• **Exercise**
Restate verbatim the span of lines below between the line with "splitting) 279 1/cm" and the line with "splitting) 757 1/cm", including those two lines, and only that span.
*** Opening Data for the task ***
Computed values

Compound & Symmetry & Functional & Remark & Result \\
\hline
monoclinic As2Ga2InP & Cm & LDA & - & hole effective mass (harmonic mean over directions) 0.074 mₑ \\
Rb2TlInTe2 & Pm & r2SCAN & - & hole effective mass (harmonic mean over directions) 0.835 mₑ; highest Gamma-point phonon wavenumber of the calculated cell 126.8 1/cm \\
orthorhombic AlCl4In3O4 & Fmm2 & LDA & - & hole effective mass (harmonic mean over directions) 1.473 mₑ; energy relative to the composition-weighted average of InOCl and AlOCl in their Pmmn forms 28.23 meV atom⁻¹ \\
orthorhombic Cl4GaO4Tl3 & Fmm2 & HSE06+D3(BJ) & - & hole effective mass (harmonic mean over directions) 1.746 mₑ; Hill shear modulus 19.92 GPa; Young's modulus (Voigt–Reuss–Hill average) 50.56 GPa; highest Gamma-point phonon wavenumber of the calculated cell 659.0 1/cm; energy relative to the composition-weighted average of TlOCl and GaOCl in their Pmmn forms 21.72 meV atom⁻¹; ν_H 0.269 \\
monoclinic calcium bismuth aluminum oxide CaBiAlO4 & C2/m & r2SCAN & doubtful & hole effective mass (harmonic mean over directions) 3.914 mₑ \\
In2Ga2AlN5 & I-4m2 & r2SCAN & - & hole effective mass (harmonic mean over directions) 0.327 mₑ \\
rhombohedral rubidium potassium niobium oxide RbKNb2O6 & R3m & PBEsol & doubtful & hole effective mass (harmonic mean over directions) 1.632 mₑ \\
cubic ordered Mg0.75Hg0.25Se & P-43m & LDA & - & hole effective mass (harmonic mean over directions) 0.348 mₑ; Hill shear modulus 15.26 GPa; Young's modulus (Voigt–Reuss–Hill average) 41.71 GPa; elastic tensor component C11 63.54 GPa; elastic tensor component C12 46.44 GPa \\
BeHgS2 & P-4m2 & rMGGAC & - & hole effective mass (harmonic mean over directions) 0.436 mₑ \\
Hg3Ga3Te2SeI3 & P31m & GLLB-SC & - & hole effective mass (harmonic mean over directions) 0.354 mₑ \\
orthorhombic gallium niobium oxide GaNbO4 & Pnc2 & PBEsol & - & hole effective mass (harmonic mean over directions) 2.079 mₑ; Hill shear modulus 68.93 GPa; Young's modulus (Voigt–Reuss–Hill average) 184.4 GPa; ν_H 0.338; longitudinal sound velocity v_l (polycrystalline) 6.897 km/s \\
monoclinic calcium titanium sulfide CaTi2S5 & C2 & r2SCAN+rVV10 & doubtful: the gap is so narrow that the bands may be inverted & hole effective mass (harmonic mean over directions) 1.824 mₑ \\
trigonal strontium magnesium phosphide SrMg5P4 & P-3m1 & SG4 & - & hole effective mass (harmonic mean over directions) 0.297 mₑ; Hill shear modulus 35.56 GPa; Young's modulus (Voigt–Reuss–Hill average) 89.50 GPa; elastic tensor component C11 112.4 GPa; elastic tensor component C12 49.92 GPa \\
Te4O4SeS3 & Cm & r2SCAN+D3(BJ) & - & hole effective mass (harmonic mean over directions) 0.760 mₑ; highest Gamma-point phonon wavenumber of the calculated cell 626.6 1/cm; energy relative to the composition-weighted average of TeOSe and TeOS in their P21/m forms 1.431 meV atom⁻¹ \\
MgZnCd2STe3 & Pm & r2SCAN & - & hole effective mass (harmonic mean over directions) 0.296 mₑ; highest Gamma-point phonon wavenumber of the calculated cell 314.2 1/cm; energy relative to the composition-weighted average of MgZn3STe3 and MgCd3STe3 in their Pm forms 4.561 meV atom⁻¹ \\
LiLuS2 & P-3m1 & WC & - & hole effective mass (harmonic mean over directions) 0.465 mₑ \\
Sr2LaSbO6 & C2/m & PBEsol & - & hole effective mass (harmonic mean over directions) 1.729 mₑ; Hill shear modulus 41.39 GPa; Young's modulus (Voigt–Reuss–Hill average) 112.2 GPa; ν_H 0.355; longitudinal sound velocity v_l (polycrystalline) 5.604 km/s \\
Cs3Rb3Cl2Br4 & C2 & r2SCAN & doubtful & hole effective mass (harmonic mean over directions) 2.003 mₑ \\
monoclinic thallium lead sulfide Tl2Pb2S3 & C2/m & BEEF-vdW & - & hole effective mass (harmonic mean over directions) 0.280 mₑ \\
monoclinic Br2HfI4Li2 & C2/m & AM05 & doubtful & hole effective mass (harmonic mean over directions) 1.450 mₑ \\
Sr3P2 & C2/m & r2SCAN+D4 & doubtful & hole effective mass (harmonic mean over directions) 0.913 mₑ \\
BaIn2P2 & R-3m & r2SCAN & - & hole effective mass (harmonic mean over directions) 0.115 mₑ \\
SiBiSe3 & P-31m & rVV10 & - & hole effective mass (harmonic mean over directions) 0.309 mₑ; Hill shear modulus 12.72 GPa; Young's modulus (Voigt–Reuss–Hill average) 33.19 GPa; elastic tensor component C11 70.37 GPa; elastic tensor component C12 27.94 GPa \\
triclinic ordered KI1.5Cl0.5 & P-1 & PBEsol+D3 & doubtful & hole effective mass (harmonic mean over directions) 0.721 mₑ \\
*** Closing Data for the task ***
*** Opening Data for the task ***
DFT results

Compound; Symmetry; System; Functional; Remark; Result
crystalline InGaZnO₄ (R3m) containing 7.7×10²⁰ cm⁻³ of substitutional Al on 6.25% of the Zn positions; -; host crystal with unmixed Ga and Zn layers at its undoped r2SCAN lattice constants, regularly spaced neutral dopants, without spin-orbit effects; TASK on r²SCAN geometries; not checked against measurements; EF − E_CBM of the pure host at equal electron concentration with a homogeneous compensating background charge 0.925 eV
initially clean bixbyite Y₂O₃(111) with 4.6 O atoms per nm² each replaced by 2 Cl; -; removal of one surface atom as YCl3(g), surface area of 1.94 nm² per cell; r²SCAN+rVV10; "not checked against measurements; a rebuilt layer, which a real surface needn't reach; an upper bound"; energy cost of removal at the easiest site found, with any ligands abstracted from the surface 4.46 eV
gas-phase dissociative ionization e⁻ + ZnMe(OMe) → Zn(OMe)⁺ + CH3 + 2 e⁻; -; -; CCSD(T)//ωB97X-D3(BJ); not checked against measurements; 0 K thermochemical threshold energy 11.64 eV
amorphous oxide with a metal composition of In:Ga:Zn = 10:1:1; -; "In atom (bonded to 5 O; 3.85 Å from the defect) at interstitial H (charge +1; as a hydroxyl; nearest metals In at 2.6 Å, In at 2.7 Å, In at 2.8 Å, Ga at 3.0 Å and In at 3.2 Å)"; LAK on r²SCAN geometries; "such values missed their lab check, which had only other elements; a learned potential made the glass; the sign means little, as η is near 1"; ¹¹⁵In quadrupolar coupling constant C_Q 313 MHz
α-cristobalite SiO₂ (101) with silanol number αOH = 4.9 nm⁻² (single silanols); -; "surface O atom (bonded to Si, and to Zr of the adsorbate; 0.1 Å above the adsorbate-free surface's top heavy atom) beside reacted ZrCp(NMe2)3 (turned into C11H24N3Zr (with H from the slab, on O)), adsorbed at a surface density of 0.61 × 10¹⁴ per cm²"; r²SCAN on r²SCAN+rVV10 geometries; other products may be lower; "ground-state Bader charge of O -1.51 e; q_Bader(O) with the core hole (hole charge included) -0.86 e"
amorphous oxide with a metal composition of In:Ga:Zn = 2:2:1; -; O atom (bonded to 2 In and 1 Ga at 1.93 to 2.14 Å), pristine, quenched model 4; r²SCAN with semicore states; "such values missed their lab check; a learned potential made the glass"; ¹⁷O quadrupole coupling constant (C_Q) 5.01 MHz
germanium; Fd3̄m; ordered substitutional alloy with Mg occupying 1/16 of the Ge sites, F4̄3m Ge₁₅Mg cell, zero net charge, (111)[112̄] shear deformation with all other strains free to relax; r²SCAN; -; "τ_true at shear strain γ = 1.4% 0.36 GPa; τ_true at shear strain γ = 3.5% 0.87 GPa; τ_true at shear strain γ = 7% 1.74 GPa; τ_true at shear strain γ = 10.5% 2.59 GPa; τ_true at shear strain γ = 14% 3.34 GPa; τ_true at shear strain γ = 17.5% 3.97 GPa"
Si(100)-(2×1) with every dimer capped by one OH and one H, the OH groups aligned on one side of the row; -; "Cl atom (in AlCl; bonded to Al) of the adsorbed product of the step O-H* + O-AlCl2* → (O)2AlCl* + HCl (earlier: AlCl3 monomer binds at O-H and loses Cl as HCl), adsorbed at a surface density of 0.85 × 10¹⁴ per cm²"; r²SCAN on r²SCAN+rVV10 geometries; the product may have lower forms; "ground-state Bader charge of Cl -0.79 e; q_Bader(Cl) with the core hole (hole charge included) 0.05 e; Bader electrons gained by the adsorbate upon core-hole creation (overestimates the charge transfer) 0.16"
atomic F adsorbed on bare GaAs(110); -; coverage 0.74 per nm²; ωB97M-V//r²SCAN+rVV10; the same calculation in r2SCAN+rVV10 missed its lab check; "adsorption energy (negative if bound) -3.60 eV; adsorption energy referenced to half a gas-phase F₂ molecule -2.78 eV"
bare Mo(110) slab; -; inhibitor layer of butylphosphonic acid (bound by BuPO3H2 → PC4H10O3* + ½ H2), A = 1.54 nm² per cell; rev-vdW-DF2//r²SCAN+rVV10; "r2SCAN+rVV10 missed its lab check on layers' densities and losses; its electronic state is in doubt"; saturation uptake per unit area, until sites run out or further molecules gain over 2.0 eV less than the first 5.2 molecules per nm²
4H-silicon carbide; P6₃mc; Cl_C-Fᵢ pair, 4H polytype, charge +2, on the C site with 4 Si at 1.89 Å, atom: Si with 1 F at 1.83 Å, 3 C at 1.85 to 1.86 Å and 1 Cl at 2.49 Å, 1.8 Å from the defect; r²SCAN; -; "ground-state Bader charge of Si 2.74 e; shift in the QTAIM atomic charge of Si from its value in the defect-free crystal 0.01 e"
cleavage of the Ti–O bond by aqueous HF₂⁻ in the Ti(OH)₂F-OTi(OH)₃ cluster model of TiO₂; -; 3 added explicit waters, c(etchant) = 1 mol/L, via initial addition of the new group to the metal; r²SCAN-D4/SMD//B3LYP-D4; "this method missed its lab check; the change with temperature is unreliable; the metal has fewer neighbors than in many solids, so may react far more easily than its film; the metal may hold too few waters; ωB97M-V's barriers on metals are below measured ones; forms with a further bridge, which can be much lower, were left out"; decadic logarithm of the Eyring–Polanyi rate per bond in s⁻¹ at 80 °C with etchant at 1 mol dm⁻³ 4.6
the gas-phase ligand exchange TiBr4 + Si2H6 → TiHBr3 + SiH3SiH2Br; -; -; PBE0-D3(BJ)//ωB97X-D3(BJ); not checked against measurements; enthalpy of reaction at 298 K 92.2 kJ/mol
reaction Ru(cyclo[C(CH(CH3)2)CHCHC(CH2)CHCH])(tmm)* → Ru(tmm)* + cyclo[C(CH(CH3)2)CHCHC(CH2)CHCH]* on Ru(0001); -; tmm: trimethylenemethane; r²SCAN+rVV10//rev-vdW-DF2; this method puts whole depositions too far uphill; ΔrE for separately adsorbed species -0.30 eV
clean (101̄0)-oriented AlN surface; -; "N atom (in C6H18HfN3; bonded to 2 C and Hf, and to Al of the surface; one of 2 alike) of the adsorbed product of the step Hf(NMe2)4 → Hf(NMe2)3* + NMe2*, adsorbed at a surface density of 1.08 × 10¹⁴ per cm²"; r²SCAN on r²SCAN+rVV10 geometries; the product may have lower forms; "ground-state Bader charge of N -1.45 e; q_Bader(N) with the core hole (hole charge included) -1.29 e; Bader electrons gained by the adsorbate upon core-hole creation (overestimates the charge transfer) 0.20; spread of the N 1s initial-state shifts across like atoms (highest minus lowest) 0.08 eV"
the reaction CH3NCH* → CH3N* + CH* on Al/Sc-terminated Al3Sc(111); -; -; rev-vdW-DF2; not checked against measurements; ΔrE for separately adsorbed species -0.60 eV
*** Closing Data for the task ***
*** Opening Data for the task ***
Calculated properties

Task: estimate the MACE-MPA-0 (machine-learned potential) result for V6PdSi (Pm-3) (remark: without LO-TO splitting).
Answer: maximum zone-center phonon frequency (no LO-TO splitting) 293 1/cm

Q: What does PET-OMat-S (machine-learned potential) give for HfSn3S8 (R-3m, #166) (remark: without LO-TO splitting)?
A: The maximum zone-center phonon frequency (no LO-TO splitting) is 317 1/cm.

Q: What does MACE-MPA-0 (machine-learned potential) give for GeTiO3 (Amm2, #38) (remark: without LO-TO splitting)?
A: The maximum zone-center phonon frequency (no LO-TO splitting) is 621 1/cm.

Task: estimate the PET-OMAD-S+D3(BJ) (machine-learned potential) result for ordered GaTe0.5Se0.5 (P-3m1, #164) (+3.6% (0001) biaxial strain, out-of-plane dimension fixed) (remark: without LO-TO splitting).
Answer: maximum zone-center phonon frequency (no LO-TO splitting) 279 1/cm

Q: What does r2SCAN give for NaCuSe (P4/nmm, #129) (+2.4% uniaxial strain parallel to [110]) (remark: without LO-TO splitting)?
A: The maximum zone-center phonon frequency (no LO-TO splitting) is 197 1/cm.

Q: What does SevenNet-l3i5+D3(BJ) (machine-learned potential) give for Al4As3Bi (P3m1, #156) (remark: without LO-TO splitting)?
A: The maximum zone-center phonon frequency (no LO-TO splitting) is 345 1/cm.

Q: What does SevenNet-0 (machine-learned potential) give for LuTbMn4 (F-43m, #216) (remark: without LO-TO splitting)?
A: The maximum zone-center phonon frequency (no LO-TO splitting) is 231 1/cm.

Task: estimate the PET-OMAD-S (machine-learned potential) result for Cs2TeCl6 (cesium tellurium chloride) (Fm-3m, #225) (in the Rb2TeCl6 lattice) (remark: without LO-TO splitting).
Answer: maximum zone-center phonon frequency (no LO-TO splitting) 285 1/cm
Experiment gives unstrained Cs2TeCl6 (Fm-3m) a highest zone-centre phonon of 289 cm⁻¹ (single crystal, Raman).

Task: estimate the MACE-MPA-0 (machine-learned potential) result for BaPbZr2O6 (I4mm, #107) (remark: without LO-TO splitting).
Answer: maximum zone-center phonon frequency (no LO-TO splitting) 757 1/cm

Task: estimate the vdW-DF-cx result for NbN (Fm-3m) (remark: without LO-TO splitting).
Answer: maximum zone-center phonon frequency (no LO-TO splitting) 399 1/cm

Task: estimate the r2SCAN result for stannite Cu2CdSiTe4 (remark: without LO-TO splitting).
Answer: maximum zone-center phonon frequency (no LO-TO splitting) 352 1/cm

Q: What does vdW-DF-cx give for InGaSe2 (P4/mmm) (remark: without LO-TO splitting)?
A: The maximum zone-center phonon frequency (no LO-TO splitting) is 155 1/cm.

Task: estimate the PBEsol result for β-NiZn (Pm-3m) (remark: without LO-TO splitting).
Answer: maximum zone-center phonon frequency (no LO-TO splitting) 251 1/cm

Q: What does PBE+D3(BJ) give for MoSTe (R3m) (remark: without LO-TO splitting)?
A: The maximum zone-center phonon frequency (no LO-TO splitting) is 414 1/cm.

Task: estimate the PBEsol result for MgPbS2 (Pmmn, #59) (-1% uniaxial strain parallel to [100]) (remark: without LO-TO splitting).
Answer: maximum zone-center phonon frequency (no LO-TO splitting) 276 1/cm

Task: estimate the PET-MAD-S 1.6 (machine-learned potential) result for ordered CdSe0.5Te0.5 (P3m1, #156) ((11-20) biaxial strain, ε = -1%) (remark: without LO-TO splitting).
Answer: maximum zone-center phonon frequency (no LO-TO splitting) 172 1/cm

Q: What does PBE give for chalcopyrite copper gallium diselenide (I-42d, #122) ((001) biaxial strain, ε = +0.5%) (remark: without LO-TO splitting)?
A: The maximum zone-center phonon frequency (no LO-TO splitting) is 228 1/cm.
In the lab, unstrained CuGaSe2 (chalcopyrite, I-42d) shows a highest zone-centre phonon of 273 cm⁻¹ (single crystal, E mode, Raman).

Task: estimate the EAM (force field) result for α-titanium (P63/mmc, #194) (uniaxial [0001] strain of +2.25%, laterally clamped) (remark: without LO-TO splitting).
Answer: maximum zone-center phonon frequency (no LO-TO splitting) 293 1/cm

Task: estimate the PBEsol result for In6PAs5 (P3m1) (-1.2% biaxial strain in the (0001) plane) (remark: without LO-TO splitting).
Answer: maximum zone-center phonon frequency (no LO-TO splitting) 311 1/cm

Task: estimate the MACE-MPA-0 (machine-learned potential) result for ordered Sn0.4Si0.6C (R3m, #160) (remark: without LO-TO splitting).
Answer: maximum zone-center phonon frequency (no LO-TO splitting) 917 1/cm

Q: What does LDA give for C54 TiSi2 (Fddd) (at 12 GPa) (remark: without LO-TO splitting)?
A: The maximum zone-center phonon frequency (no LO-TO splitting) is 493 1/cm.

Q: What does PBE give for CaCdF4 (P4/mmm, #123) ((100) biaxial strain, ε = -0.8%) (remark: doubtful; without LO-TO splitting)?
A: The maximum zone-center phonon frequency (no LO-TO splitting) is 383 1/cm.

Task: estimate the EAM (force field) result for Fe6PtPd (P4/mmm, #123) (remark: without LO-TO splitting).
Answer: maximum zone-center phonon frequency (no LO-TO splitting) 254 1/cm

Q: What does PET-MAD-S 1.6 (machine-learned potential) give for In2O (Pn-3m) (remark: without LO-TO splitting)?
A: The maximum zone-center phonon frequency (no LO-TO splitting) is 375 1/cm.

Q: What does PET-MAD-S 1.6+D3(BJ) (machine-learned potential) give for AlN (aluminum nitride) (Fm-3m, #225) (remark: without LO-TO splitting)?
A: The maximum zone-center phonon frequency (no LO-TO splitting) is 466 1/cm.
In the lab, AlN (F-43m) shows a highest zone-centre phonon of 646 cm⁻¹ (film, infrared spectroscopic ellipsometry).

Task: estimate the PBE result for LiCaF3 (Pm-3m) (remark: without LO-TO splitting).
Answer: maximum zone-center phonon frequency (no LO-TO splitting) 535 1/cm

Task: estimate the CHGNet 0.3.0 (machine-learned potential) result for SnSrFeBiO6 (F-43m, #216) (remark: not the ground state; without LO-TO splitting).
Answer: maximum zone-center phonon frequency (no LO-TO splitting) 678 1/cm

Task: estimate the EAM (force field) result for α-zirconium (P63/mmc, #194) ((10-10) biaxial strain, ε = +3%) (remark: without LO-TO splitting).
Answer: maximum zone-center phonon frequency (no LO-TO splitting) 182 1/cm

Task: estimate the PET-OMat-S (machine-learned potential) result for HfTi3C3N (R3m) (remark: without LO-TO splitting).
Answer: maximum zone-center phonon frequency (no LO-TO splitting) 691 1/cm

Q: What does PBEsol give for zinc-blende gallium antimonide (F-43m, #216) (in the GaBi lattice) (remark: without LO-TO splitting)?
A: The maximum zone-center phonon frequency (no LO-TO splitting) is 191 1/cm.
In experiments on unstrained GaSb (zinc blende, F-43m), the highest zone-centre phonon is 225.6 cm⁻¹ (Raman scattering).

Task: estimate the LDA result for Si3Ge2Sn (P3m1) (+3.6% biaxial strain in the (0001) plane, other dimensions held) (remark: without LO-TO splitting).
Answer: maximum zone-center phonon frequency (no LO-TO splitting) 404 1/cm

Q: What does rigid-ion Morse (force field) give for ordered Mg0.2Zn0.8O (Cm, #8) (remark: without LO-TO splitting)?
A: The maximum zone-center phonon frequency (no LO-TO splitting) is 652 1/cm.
*** Closing Data for the task ***
• **Result**
Answer: maximum zone-center phonon frequency (no LO-TO splitting) 279 1/cm

Q: What does r2SCAN give for NaCuSe (P4/nmm, #129) (+2.4% uniaxial strain parallel to [110]) (remark: without LO-TO splitting)?
A: The maximum zone-center phonon frequency (no LO-TO splitting) is 197 1/cm.

Q: What does SevenNet-l3i5+D3(BJ) (machine-learned potential) give for Al4As3Bi (P3m1, #156) (remark: without LO-TO splitting)?
A: The maximum zone-center phonon frequency (no LO-TO splitting) is 345 1/cm.

Q: What does SevenNet-0 (machine-learned potential) give for LuTbMn4 (F-43m, #216) (remark: without LO-TO splitting)?
A: The maximum zone-center phonon frequency (no LO-TO splitting) is 231 1/cm.

Task: estimate the PET-OMAD-S (machine-learned potential) result for Cs2TeCl6 (cesium tellurium chloride) (Fm-3m, #225) (in the Rb2TeCl6 lattice) (remark: without LO-TO splitting).
Answer: maximum zone-center phonon frequency (no LO-TO splitting) 285 1/cm
Experiment gives unstrained Cs2TeCl6 (Fm-3m) a highest zone-centre phonon of 289 cm⁻¹ (single crystal, Raman).

Task: estimate the MACE-MPA-0 (machine-learned potential) result for BaPbZr2O6 (I4mm, #107) (remark: without LO-TO splitting).
Answer: maximum zone-center phonon frequency (no LO-TO splitting) 757 1/cm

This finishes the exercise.